Please reproduce the data below exactly, from the first line through the line containing "Within r²SCAN, Ag4", and leave every later line out.

Material provided section start

Computed values

Within r²SCAN, Ag4 La1 Y3 [P4/mmm] is found to have an electric field gradient Vzz at La of -0.26 ×10²¹ V/m², a ηQ(La) of 0.00, an unsigned quadrupole coupling constant (QCC) of La of 1.32 MHz, a La NQR frequency ν_NQR (highest line) of 0.282 MHz, an electric field gradient Vzz at Ag of 2.46 ×10²¹ V/m² and a ηQ(Ag) of 0.81.
Cs2 Se1 Sn2 Te2 [C2/m] was studied in r²SCAN+rVV10, where its hull distance equals 39 meV per atom, its atomisation energy per atom equals 3.13 eV atom⁻¹, its theoretical density equals 5.05 g/cm^3 and its SOC-corrected formation energy equals -0.810 eV atom⁻¹.
S27 Sb17 [P1] was studied in r²SCAN+rVV10, where its Sb 5s projected DOS at the Fermi level (states/eV per Sb atom) equals 0.11, its Sb 5p projected DOS at the Fermi level (states/eV per Sb atom) equals 0.055 and its S 3p projected DOS at the Fermi level (states/eV per S atom) equals 0.25.
Ag1 O12 P3 V2 [R-3c] was studied in r²SCAN+U, where its electric field gradient Vzz at Ag equals -5.66 ×10²¹ V/m², its ηQ(Ag) equals 0.00, its electric field gradient Vzz at V equals -10.9 ×10²¹ V/m², its ηQ(V) equals 0.00, its unsigned quadrupole coupling constant (QCC) of V equals 13.7 MHz and its V NQR frequency ν_NQR (highest line) equals 2.93 MHz.
Within r²SCAN, F6 K1 N1 [R-3m] is found to have a me* in the ab plane of 1.4 m₀ and an electron mass parallel to the c-axis of 2.0 m₀.
Within r²SCAN, anti-ThCr2Si2-type Er2BiO2 is found to have an average atomic basin volume of erbium from Bader analysis of 14.7 Å³, an average atomic basin volume of bismuth from Bader analysis of 42.9 Å³ and an average atomic basin volume of oxygen from Bader analysis of 12.6 Å³.
Within r²SCAN+rVV10, Rb3Y3US8 [R-3m] is found to have a formation energy per atom of -2.10 eV atom⁻¹.
Al10 Sr7 [R-3m] was studied in r²SCAN, where its NN Al–Al separation equals 2.72 Å and its dNN(Sr–Al) equals 3.33 Å.
Ag2 Au2 Sr7 [Imm2] was studied in r²SCAN, where its ωp equals 2.55 eV, its rms band velocity at the Fermi level equals 3.88 ×10⁵ m/s, its λ × ρ0 equals 31.4 ×10⁻¹⁶ Ω m², its minimum unscreened plasma frequency equals 2.40 eV, its largest principal value of ωp equals 2.64 eV and its ρλ product along the best axis equals 28.8 ×10⁻¹⁶ Ω m².
calcium ferrite-type SrIn2O4 was studied in r²SCAN, where its 5s orbital population per In atom (occupied states) equals 0.6, its normalized first moment of the occupied In 5s projected density of states about the VBM equals -4.33 eV, its 5p orbital population per In atom (occupied states) equals 0.7, its normalized first moment of the occupied In 5p projected density of states about the VBM equals -2.52 eV, its 2p orbital population per O atom (occupied states) equals 5.0 and its normalized first moment of the occupied O 2p projected density of states about the VBM equals -1.57 eV.
Within HSE, Ba20Ru11IrO48 [Pm] is found to have a calculated band gap of 1.53 eV.
Within r²SCAN, Nd1 Rh1 Si2 [Cmcm] is found to have an avg. Im ε_inter for λ from 800 to 2500 nm of 24.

Mg2SnSiAs4 in I-4, No. 82, under biaxial strain of -2% in the (100) plane by DD-RSH-CAM → calculated lowest direct bandgap 1.856 eV, median energy of optical excitations 4.524 eV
DFT results

cubic BiAu [Fm-3m] by r2SCAN+rVV10 → shortest Au–Bi bond length 2.92 Å
tetragonal PdZrAs2 [P4/nmm] by r2SCAN meta-GGA → maximum ρλ over the transport axes 31.0 ×10⁻¹⁶ Ω m²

Simulation summary

When Sr2ZnGe2OSe6 (#113) is calculated with r²SCAN+rVV10, the bulk modulus B0 is 44 GPa.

Calculations on Mg2S4Sn (space group P-3m1) with r2SCAN meta-GGA yield a bulk elastic modulus of 55 GPa.
With GFN1-xTB (tight binding), we obtain for ordered Ga0.8Al0.2P (space group R3m) (biaxial ε∥ = +2.4%, (0001) plane) an elastic strain energy of 11.43 meV per atom and a mean biaxial stress (tension positive) of 3.291 GPa.
With rigid-ion Morse (force field), we obtain for O4TiZn2 (space group P4322) a volume per atom of 10.7 Å3/atom. When it is measured, the volume is 10.81 Å³/atom (diffraction).
Calculations on Fe2Ni3Pt2 (space group Cmmm) with DFT (PBEsol) yield a ΔHf of -0.02 eV per atom.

According to WC, the (100) TiWO$_4$ surface (space group I$\bar{4}$m2) (thickness t = 5.8 Å) (remark: doubtful: it includes the strain energy of another functional's geometry) has a surface energy γ of 1.59 J/m^2.
At the r2SCAN level, the (001) B19 IrW surface (space group Pmma) (thickness t = 19.4 Å) shows an E$_{vac}$ − E$_F$ of 5.12 eV.
At the PBE+D3 level, Ga$_2$Al$_7$P$_3$As$_6$ (space group Cm) (remark: doubtful) shows an average electron effective mass of 0.32 m_0.
At the r2SCAN level, K3NbSe4 (space group R3c) shows a cell volume per atom of 32.6 Å^3/atom.
According to PET-MAD-S 1.6 (machine-learned potential), the (100) Hg$_4$CdSe$_5$ surface (space group I$\bar{4}$m2) (thickness t = 4.4 Å) has a surface energy γ of 0.20 J/m^2.
At the SevenNet-0 (machine-learned potential) level, CdZn$_3$Te$_4$ (space group P$\bar{4}$3m) shows a cell volume per atom of 31.1 Å^3/atom.
According to PBE, N substituting for O (site 1 of 3) in PbTiO3 (space group Pmm2) (under +0.75% of biaxial strain in the (100) plane, 1 in 18) (remark: doubtful: it includes the strain energy of another functional's geometry) has a substitution energy E$_{sub}$ of 4.98 eV.
At the LDA level, a two-dimensional (2D) nanosheet of HfS$_3$ (hafnium trisulfide) (space group P2$_1$/m) (2-layer slab) shows an ionization potential of 5.89 eV.
At the PBEsol level, Co at the Ca position ($\mathrm{Co_{Ca}}$) (4-fold site) in orthorhombic dicalcium silicide (site fraction 1/16) (remark: doubtful: the moment doesn't fit the electron count, so bands are partly filled on this k-mesh) shows a total spin magnetic moment of the cell of 2.852 μB and a largest on-site spin moment of 1.603 μB.
At the PBE level, GaInP$_2$ (space group Cm) shows a mean Ga–neighbor distance (4 nearest neighbors) of 2.407 Å.
At the PBE+U level, Ni2SiO4 (space group Fd-3m) shows a largest on-site spin moment of 1.737 μB. When Ni2SiO4 (Pnma) is measured, the ordered moment is 2.03 μB (for Ni, 2 K, neutron powder diffraction).
According to PBEsol, a neutral vacancy on the Cd sublattice ($\mathrm{V_{Cd}}$) (next to 4 Se) in Cd$_2$SeS (space group P$\bar{4}$m2) (calculated in a cell of 24 atoms) (remark: doubtful) has a total spin magnetic moment of the cell of 0.290 μB and a largest on-site spin moment of 0.034 μB.
At the PBE level, the (010) surface of TiO2 (space group Pnma) (7.5 Å film) shows an ionization potential of 7.71 eV. As measured, TiO2 (phase not stated) has an ionisation energy of 7.3 eV.
At the PBEsol level, Si$_4$Ge$_3$Sn (space group P3m1) shows a DOS within ~0.4 eV of E$_F$ of 0.111 states/eV per atom.
According to r2SCAN, Nb substituting for Mo in a sheet of WMoO4 (1 in 6) has an E$_{vac}$ − E$_F$ of 6.85 eV.
According to optB88-vdW, AlInSb$_2$ (space group P3m1) has a cell volume per atom of 33.4 Å^3/atom.
At the r2SCAN level, the (110) surface plane of CaV$_2$O$_6$ (calcium metavanadate) (space group C2/m) (thickness t = 13.8 Å) shows an electron affinity of 4.85 eV.
According to r2SCAN, a sheet of HfTiS4 (space group C2/c) (2 layers) has an electron affinity of 5.62 eV.
At the r²SCAN+rVV10 level, ZrGeO4 (space group I-4m2) shows a calculated minimum vertical band gap of 3.662 eV.
At the PBEsol level, Hg substituting for Al (site 2 of 2) in D022 TiAl3 (space group I4/mmm) (1 in 27) shows a substitution energy E$_{sub}$ of 0.80 eV.
According to PBE, a neutral vacancy on the Te sublattice ($\mathrm{V_{Te}}$) (6-fold site) in a sheet of LaTe$_3$ (lanthanum tritelluride) (calculated in a cell of 32 atoms) has a thickness d from the bottommost to the topmost atom of 9.618 Å, a mean outward displacement of first-shell atoms from the defect site of 0.040 Å and a greatest distance moved by any host atom of 0.076 Å.
At the PBE level, Ga$_3$Al$_5$PAs$_7$ (space group Cm) shows an E$_{form}$ of -0.44 eV/atom.
According to HSE06@PBE, the (010) Al$_4$As$_3$Sb surface (space group Cm) (thickness t = 4.1 Å) has a calculated band gap E$_g$ of 2.51 eV.
At the revPBE level, a two-dimensional (2D) nanosheet of TiSSe (space group P3m1) (3-layer slab) shows a DOS within ~0.2 eV of E$_F$ of 0.231 states/eV per atom.
According to CHGNet 0.3.0 (machine-learned potential), FeSb (iron monoantimonide) (space group P6$_3$/mmc) has a cell volume per atom of 17.7 Å^3/atom.
According to PBEsol, S at the C position ($\mathrm{S_{C}}$) in Nb$_2$C (diniobium carbide) (space group P$\bar{3}$m1) (dopant: S, 11.1%) has a DOS within ~0.4 eV of E$_F$ of 0.499 states/eV per atom.
At the RPBE level, the (100) surface of ε-Ti2N (space group P42/mnm) (12.4 Å film) shows an E$_{vac}$ − E$_F$ of 3.18 eV.
At the PBEsol level, a two-dimensional (2D) nanosheet of r-boron nitride (space group R3m) (1 ML) shows an electron affinity of 1.33 eV. Measurements on BN (cubic, F-43m) find an electron affinity of -0.3 eV.
At the PBE+D3 level, the (100) AlIn$_2$As$_2$Sb surface (space group Imm2) (thickness t = 4.4 Å) (remark: doubtful: it includes the strain energy of another functional's geometry) shows a surface energy γ of 0.53 J/m^2.
At the MACE-MPA-0 (machine-learned potential) level, tetragonal SrHfO3 (space group I4/mcm) shows a cell volume per atom of 13.9 Å^3/atom.
At the PBE+D3 level, SnSSe (space group C2/m) (remark: doubtful: it includes the strain energy of another functional's geometry) shows an E$_{form}$ of -0.41 eV/atom.
At the PBEsol level, ZnSnSi$_2$O$_6$ (space group C2/c) shows a calculated band gap E$_g$ of 3.16 eV.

Simulation summary

beta-mercury sulfide by r²SCAN => density ρ 7.42 g/cm³, decomposition energy (negative if stable) 31 meV/atom, E_coh 1.92 eV/atom, N(E_F) 0.00 per eV per atom [experiment: density = 7730 kg/m³ (β, 298 K), cohesive energy = 95 kcal/mol (four-coordinate structure)]
Ti3Be7Si2 in R3m by r²SCAN => volume per atom 11 Å3/atom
{"compound": "Li2MnFeO4", "space_group": "P2, No. 3", "system": "biaxially strained by -1.5% in the (001) plane", "method": "DFT (PBEsol)", "largest local spin magnetic moment μ_spin [μ_B]": 3.650}
{"compound": "Ir4ZrGa3", "space_group": "Im-3m", "system": "on the lattice of Ir4AlGa3", "method": "LAK", "DOS within ~0.2 eV of EF [states/eV per atom]": 0.581}
{"compound": "Sc8P3I3", "space_group": "C2/m", "system": "-1% uniaxial strain along [001]", "method": "vdW-DF2", "DOS within ~0.4 eV of EF [states/eV per atom]": 0.836}
{"compound": "Hf5ZrN6", "space_group": "P-6m2, No. 187", "system": "biaxially strained by -1% in the (0001) plane", "method": "DFT (r2SCAN)", "volume per atom [A^3/atom]": 11}
{"compound": "MgZnO2", "space_group": "Pmn21", "system": "-1% uniaxial strain along [010]", "method": "DFT (PBE)", "calculated Eg [eV]": 1.8, "measured": "Mg0.5Zn0.5O (alloy): band gap 4.5 eV (film, metastable solid solution)"}
{"compound": "ordered Sn0.25Si0.75", "space_group": "Fmm2, No. 42", "system": "biaxially strained by +0.75% in the (010) plane", "method": "GFN1-xTB (tight binding)", "remark": "without LO-TO splitting", "ω_max(Γ) [cm⁻¹]": 466}
{"compound": "AlPS4", "space_group": "P-42c, No. 112", "system": "biaxially strained by +2% in the (001) plane", "method": "rev-vdW-DF2", "volume per atom [A^3/atom]": 24, "measured": "unstrained AlPS4 (P222): volume 23.99 Å³/atom (diffraction)"}
{"compound": "ordered Hg0.25Zn0.75S", "space_group": "P3m1, No. 156", "system": "biaxially strained by +1.5% in the (0001) plane", "method": "DFT (PBE)", "average electron effective mass [m0]": 0.12}
{"compound": "PbB2SnO6", "space_group": "R-3", "method": "PW91", "volume per atom [A^3/atom]": 12}
{"compound": "CrV2CGe", "space_group": "Cmcm, No. 63", "method": "DFT (PBE)", "cell length a [Å]": 2.923, "b-axis length [Å]": 10.74, "cell length c [Å]": 7.661}
{"compound": "InS", "system": "sheet, +0.8% biaxial strain in its plane", "method": "DFT (PBEsol)", "average nearest-neighbor distance [Å]": 2.521, "height difference Δz between the highest and lowest atoms [Å]": 5.121, "minimum first-shell coordination distance d_min of S [Å]": 2.521, "longest S–X distance (X = first-shell neighbor) [Å]": 2.521}
{"compound": "ordered Si0.5Ge0.5", "space_group": "P-6m2, No. 187", "system": "biaxially strained by -1.5% in the (10-10) plane", "method": "DFT (PBEsol)", "remark": "without LO-TO splitting", "ω_max(Γ) [cm⁻¹]": 477, "measured": "Si0.5Ge0.5 (diamond-type random alloy, Fd-3m): highest zone-centre phonon 490 cm⁻¹ (film, 300 K, Raman scattering)"}
{"compound": "hexagonal close-packed Ru", "system": "biaxially strained by -0.75% in the (10-10) plane", "method": "DFT (r2SCAN)", "volume per atom [A^3/atom]": 13, "measured": "unstrained Ru (P63/mmc): volume 13.57 Å³/atom (diffraction)"}
{"compound": "SrAlSnH", "space_group": "P3m1", "method": "DFT (r2SCAN)", "calculated Eg [eV]": 0.9}
{"compound": "RuO2", "space_group": "Pa-3, No. 205", "method": "DFT (PBEsol)", "DOS within ~0.4 eV of EF [states/eV per atom]": 0.489}
{"compound": "ThTiB4", "space_group": "Cmmm, No. 65", "method": "BLYP", "DOS within ~0.4 eV of EF [states/eV per atom]": 0.339}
La2PdPtGa4Al8 in I4/mmm
functional: PET-MAD-S 1.6 (machine-learned potential)
E_f: -0.71 eV/atom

Material provided section end

Exercise response
Computed values

Within r²SCAN, Ag4 La1 Y3 [P4/mmm] is found to have an electric field gradient Vzz at La of -0.26 ×10²¹ V/m², a ηQ(La) of 0.00, an unsigned quadrupole coupling constant (QCC) of La of 1.32 MHz, a La NQR frequency ν_NQR (highest line) of 0.282 MHz, an electric field gradient Vzz at Ag of 2.46 ×10²¹ V/m² and a ηQ(Ag) of 0.81.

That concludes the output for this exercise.